Flabbergasted, I tried another line of attack. "Wait, this is a public school; a government school, answerable to the Party. Don't they get reprimanded if X number of students don't pass?"
The agent shook her head. "It's different at government schools. The teachers all have what you call 'tenure,' and also, your principal is a Party member."
Something still wasn't adding up in my head. "Okay, even if I was on-board with that, how did the school let it get to this point? I mean, this didn't come up in a single year. These kids have been fed low standards year after year, every year of their lives. The school has built this situation, from the ground up."
The agent, by this time, was giving me a "why don't you get this" stare. "You're right. I told you, they're poor. They come from poor families. This school is built for the poor, and they don't need to go to university. They just need to know how to follow instructions. That's what this school is for: to teach future laborers patriotic skills (2) and how to follow instructions."
There were a few moments of silence as she waited for me to respond. When I was too stunned to do so, she went on. "Pat, you can try to push them if you want. You're not hurting anything. The school is not that worried because really, the foreign teacher's class is an extra. You know that. Your class is not even part of their grade. But really, the only thing you're going to do is stress yourself out, and the students too. I mean... well, you'll be happier if you just give an easy lesson that they all feel good about. It doesn't matter if they learn English, because they'll never need it, since they'll never interact with foreigners."

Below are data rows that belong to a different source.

DFT results

orthorhombic La₄Ir₃Ge (lanthanum iridium germanide) (space group Pmm2), at 4.5 GPa
functional: r2SCAN
longest Ge–neighbour distance in the first coordination sphere: 2.585 angstrom
volumetric change: -4.592 %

Simulation summary

[r2SCAN] amorphous InGaZnO4 (a-InGaZnO4), O atom (neighbours Ga at 1.92 Å (which has 5 O), Zn at 1.92 Å (3 O), Zn at 1.97 Å (4 O); 3.32 Å from the defect) at an O vacancy (charge 0; the missing O was bonded to 1 In, 1 Ga and 2 Zn; nearest metals Ga at 1.8 Å, In at 2.3 Å, Zn at 2.5 Å, Zn at 2.5 Å and Zn at 3.2 Å) (remark: such values missed their lab check; a learned potential made the glass): ¹⁷O quadrupole coupling constant (C_Q) = 2.87 MHz, EFG tensor asymmetry = 0.76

With PBEsol, we obtain for ordered Ba0.5Sr0.5Zr0.5Ti0.5O3 in F-43m (remark: doubtful: the cell and its end members may not have kept one structure) an energy of mixing from Ba2ZrTiO6 and Sr2ZrTiO6 in the Fm-3m structure of 4.730 meV/atom.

Computed values

PBEsol run on Sr4SnSi2GeO12 (P1) finished: formation energy = -2.6 eV atom⁻¹
MS-B86bl run on MgZrSb (P4/nmm) finished: formation energy = -0.6 eV atom⁻¹
PBEsol run on NbMoCuAl3 (R3m) finished: formation energy = -0.3 eV atom⁻¹
rSCAN run on GaAl4P2N3 (C2) (remark: doubtful: it includes the strain energy of another functional's geometry) finished: formation energy = -1.0 eV atom⁻¹
HSE06 run on Ca10MgCd (I4/mmm) finished: formation energy = -0.1 eV atom⁻¹
HSE06 run on NbMoSi4C6 (P3m1) finished: formation energy = 0.1 eV atom⁻¹
HSE06 run on AgBiF4 (I4_1/amd) finished: formation energy = -2.0 eV atom⁻¹
r2SCAN run on Ta3Ti2 (I4/mmm) finished: formation energy = 0.1 eV atom⁻¹
r2SCAN run on GeSiO4 (I-4) finished: formation energy = -2.4 eV atom⁻¹
HSE06 run on Sn3Si2C3 (Fmm2) finished: formation energy = 0.7 eV atom⁻¹
OFR2 run on CaAu2Si2 (I4/mmm) finished: formation energy = -0.5 eV atom⁻¹
HSE06 run on Sc2AlN3 (Pmmm) finished: formation energy = -1.7 eV atom⁻¹
PBEsol run on CaLaLuZn (I4/mmm) finished: formation energy = -0.1 eV atom⁻¹
WC run on Li4TiSnO6 (C2/m) finished: formation energy = -2.3 eV atom⁻¹
SCAN+rVV10 run on CdGe2Cl6 (C2/m) finished: formation energy = -1.0 eV atom⁻¹
r2SCAN run on InAlWO6 (P-31c) finished: formation energy = -2.4 eV atom⁻¹
MS1 run on Ba3Ga2O6 (I4/mmm) finished: formation energy = -2.4 eV atom⁻¹
PBEsol run on Ag3TaSSe3 (R3m) finished: formation energy = -0.4 eV atom⁻¹
PBEsol run on Cd2Mg2SeTe3 (Pmm2) finished: formation energy = -0.7 eV atom⁻¹
HSE06 run on Rh2GeSb (Pmc2_1) (remark: doubtful: it includes the strain energy of another functional's geometry) finished: formation energy = -0.8 eV atom⁻¹
r²SCAN+D3(BJ)-ATM+SOC run on Be3Zn3TeSe5 (Cm) finished: formation energy = -0.7 eV atom⁻¹
r2SCAN run on TaNO (C2/m) finished: formation energy = -2.2 eV atom⁻¹
MACE-MPA-0 (machine-learned potential) run on Ba2LaPdO6 (Fm-3m) finished: formation energy = -2.3 eV atom⁻¹
r²SCAN+rVV10 run on Ti4AgAl5 (P4/mmm) finished: formation energy = -0.4 eV atom⁻¹
PBEsol run on MgZr2Rh3 (P4/mmm) finished: formation energy = -0.7 eV atom⁻¹
SevenNet-l3i5 (machine-learned potential) run on CaIn2SnO6 (R3) finished: formation energy = -1.9 eV atom⁻¹
vdW-DF3-opt2 run on Ti4C2PSe (P-6m2) finished: formation energy = -1.2 eV atom⁻¹
r²SCAN+rVV10 run on Ag2In4Ni2Bi3Sb (C2) finished: formation energy = 0.1 eV atom⁻¹
PBEsol run on PdPtGeSi (Pmc2_1) finished: formation energy = -0.6 eV atom⁻¹
RPA@PBEsol run on Co4AlSi3 (Im-3m) (remark: doubtful: it includes the strain energy of another functional's geometry) finished: formation energy = -0.4 eV atom⁻¹
r²SCAN+SOC run on Y3AgZn2 (P4/mmm) finished: formation energy = -0.4 eV atom⁻¹
HSE06 run on KLaZr2O6 (P4/mmm) finished: formation energy = -3.4 eV atom⁻¹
alpha-quartz silica (P3221, trigonal), nitrogen incorporated on the oxygen sublattice, charge +1, spin 1, about C1 symmetry, nucleus: O with 2 Si at 1.58 to 1.63 Å, 2.66 Å from the atom with the most spin by PBEsol on HSE06 geometries (remark: HSE06, which gave the structure, may spread the hole too far) => isotropic ¹⁷O hyperfine constant A_iso -3.17 MHz, anisotropic part b of the ¹⁷O hyperfine interaction (A∥ = a_iso + 2b) -3.58 MHz, ¹⁷O quadrupolar coupling constant C_Q -4.58 MHz, N↑ − N↓ in the atom's Voronoi cell 0.046 electrons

Co₂FeB₂ [P4/mbm, No. 127] by SevenNet-0 (machine-learned potential) → second-order elastic constant C44 126.8 GPa, νH 0.369, polycrystalline longitudinal sound velocity 6.988 km s⁻¹, vt (polycrystal) 3.179 km s⁻¹, Debye temperature (elastic) 521.7 K
Co₂PdSi₂ [P4/mbm, No. 127] by MACE-MPA-0 (machine-learned potential) → second-order elastic constant C44 62.66 GPa, νH 0.346, polycrystalline longitudinal sound velocity 6.002 km s⁻¹, vt (polycrystal) 2.914 km s⁻¹, Debye temperature (elastic) 429.9 K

Maybe the agent is right. Maybe I should just say "not my kids, not my future, not my problem." After all, it's not like I have any great stake in China's future. Lord knows I have no great love for this country, no emotional incentive to see it rise out of the pit they have spent every year since the Hwongwu Emperor took the throne, systematically digging for themselves. In fact, with my family growing up in a country that is threatened by China, I should rejoice at it, knowing "well, my children will not have much to worry about because their competition over here in China is as dumb as bricks."
Why should I care if China has a caste system built into their education system?
Why should I care if China can casually consign entire generations to a life of destitution, for the crime of having been born to parents who lived in destitution?
Why should I care if the country I hate proves itself to be as evil and twisted as I write this blog to show it to be?
...Because I am a teacher. My students' futures are my profession, and "dragonslayer" though I may be, I've never quite learned how to not give a damn about my students.
...Though it seems that's what is expected of me now.
(1) Pat is not actually my name, but since I'm writing a blog that's highly critical of China, in China, it's not safe to use my actual name, or the name of my school.
(2) "Patriotic skills" is a euphemism China uses for "Party allegiance training," coated in a heavy layer of anti-foreign sentiment.
Works Cited
Jun Fang, Philip. "Opinion: One Test Labels 30 Million Students as Failures. That Should Change." Caixin. 2 Sep, 2018. Web, 6 Nov, 2018.
https://www.caixinglobal.com/2018-09-03/opinion-one-test-labels-30-million-students-as-failures-that-should-change-101321783.html
Roberts, Dexter. "China Exam System Drives Student Suicides." Bloomberg. 15 May, 2014. Web, 6 Nov, 2018.